The petitions also challenge the appointments of Barashi and Shine, arguing that both have expressed political affinity with Netanyahu and hostility toward the media bodies the council is meant to regulate. The petitioners argued that such public positions raise concerns about bias, conflicts of interest, and the politicization of a regulator whose role requires independence from the government and the broadcasters it oversees.

Communications Minister Shlomo Karhi has defended the appointments and framed the new council as part of his broader media policy, saying when the appointments were promoted that the government was bringing in a responsible, diverse, and experienced council that would prepare the market for a new era and reduce regulation ahead of his planned broadcast reform.

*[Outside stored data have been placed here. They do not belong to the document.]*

Relaxed structures: amorphous SiO2/HfO2 with an oxide layer of 75% Zr and 25% Te

Each slab has the added oxide between SiO2 below and HfO2 above. Learned potentials melted, quenched and relaxed it. DFT then relaxed only its middle, for up to 12 steps.

A slab (Hf24O112Si24Te2Zr6), relaxed in r2SCAN:
168
Lattice="10.5 0 0 0 10.5 0 0 0 30" pbc="T T F"
O 2.996 5.014 5.29
O 5.246 6.572 5.631
O 5.366 3.873 5.691
Si 4.455 5.193 5.993
O 7.318 8.254 6.226
O 0.257 4.085 6.255
O 7.016 1.911 6.43
Si 1.819 4.564 6.358
O 10.146 8.079 6.58
Si 5.887 7.631 6.716
O 3.101 0.407 6.811
O 2.465 3.141 6.879
Si 5.922 2.995 6.951
O 1.563 6.036 7.021
O 4.772 8.794 6.969
Si 8.675 8.676 7.063
O 8.685 10.321 7.112
O 2.119 8.527 7.397
Si 8.118 1.306 7.464
Si 0.922 7.451 7.46
Si 3.418 9.474 7.544
Si 3.167 1.871 7.559
O 9.255 2.443 7.575
O 4.739 2.2 7.707
Si 10.026 3.853 7.708
O 4.248 5.209 7.651
O 6.521 4.073 8.042
O 9.201 5.213 8.108
O 6.17 6.789 8.089
O 8.483 7.932 8.489
Si 5.619 5.339 8.561
O 7.323 1.287 8.879
O 0.644 3.569 8.862
O 2.486 1.594 9.015
Si 9.276 6.598 9.007
O 0.328 7.123 8.954
O 3.622 9.763 9.147
Si 2.974 0.421 10.121
O 5.419 5.438 10.154
Si 1.144 3.672 10.38
Si 7.487 0.993 10.461
O 8.79 6.274 10.511
O 3.163 6.612 10.576
O 1.385 0.111 10.684
O 9.068 0.534 10.681
O 0.78 5.206 10.719
O 2.71 3.634 10.822
O 5.423 7.972 10.914
O 6.361 10.398 10.925
O 3.983 1.423 10.97
Si 4.699 6.535 11.14
O 0.32 2.517 11.191
Si 0.023 0.937 11.295
O 7.321 2.369 11.289
Si 1.755 6.325 11.333
O 0.994 7.754 11.496
Si 5.21 9.425 11.584
O 3.53 9.701 11.592
Si 3.716 2.786 11.773
O 5.109 3.52 12.079
Si 8.576 5.999 12.09
O 7.407 4.886 12.203
Si 6.708 3.422 12.359
Zr 1.56 9.267 12.514
O 4.739 6.242 12.748
O 8.164 7.464 12.737
O 0.161 0.254 12.75
O 2.16 5.774 12.791
O 9.854 5.544 12.959
O 3.017 2.468 13.207
O 5.536 9.411 13.187
O 6.964 2.915 13.862
O 0.826 3.643 14.035
O 2.865 8.386 14.004
O 0.223 8.514 14.076
Te 8.789 8.7 14.054
Zr 3.389 6.101 14.226
Si 0.012 5.018 14.363
Si 2.216 2.997 14.528
Te 4.273 9.714 14.645
O 1.049 6.101 15.027
O 3.074 4.248 15.258
O 9.309 4.597 15.339
O 8.649 7.603 15.527
O 2.032 1.792 15.557
Zr 7.647 3.581 15.617
O 5.199 8.428 15.561
Hf 1.299 7.967 16.016
O 3.261 6.744 16.231
O 6.489 4.977 16.297
O 7.322 9.847 16.365
O 2.834 9.429 16.491
O 4.807 1.091 16.69
O 0.006 9.225 16.768
O 7.462 2.267 17.029
Zr 2.962 1.26 17.299
Hf 2.493 5.013 17.326
Hf 8.717 8.791 17.327
Hf 4.301 8.212 17.457
O 0.688 4.234 17.585
O 1.116 6.735 17.589
Hf 6.576 0.627 17.654
O 3.109 3.079 18.207
Zr 6.439 5.317 18.236
O 4.369 5.192 18.277
O 5.965 7.3 18.252
O 8.795 7.161 18.545
O 5.07 9.708 18.536
O 8.403 10.316 18.635
O 8.437 4.502 18.711
Zr 10.36 5.53 18.802
O 2.779 0.471 19.096
O 3.408 7.634 19.164
O 5.993 3.842 19.734
O 2.014 5.135 19.665
O 6.287 0.978 19.802
Hf 3.91 3.969 19.957
Hf 4.337 0.335 20.231
O 0.382 7.189 20.15
Hf 5.458 7.568 20.278
O 6.899 6.133 20.398
Hf 8.039 0.247 20.548
Hf 7.86 3.95 20.573
Hf 2.264 6.929 20.584
Hf 8.663 7.444 20.581
O 6.98 8.796 20.566
O 8.777 2.161 20.886
O 4.085 2.222 20.983
O 9.308 5.436 20.992
O 4.146 5.833 21.03
O 4.212 9.038 21.126
O 9.391 9.261 21.1
O 2.777 0.404 22.703
O 8.028 0.404 22.693
O 2.779 3.883 22.702
O 8.029 3.881 22.694
O 2.791 7.393 22.698
O 8.042 7.393 22.689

But the petitioners have presented the move as part of a broader campaign by the government, and particularly by Karhi, against independent media bodies and press freedom. The Union of Journalists in Israel’s petition pointed to other pending proceedings involving government action toward media outlets, including the government decision regarding Haaretz and TheMarker, the proposed communications legislation, and the move to shut down Army Radio.

For now, the High Court has not canceled the appointments, but Stein’s order changed the immediate reality in that the council now cannot meet, vote or issue decisions. The state’s repeated delays have run into a hard judicial wall, and the petitions will now move to a three-justice panel, with the regulator frozen in place until the court decides otherwise.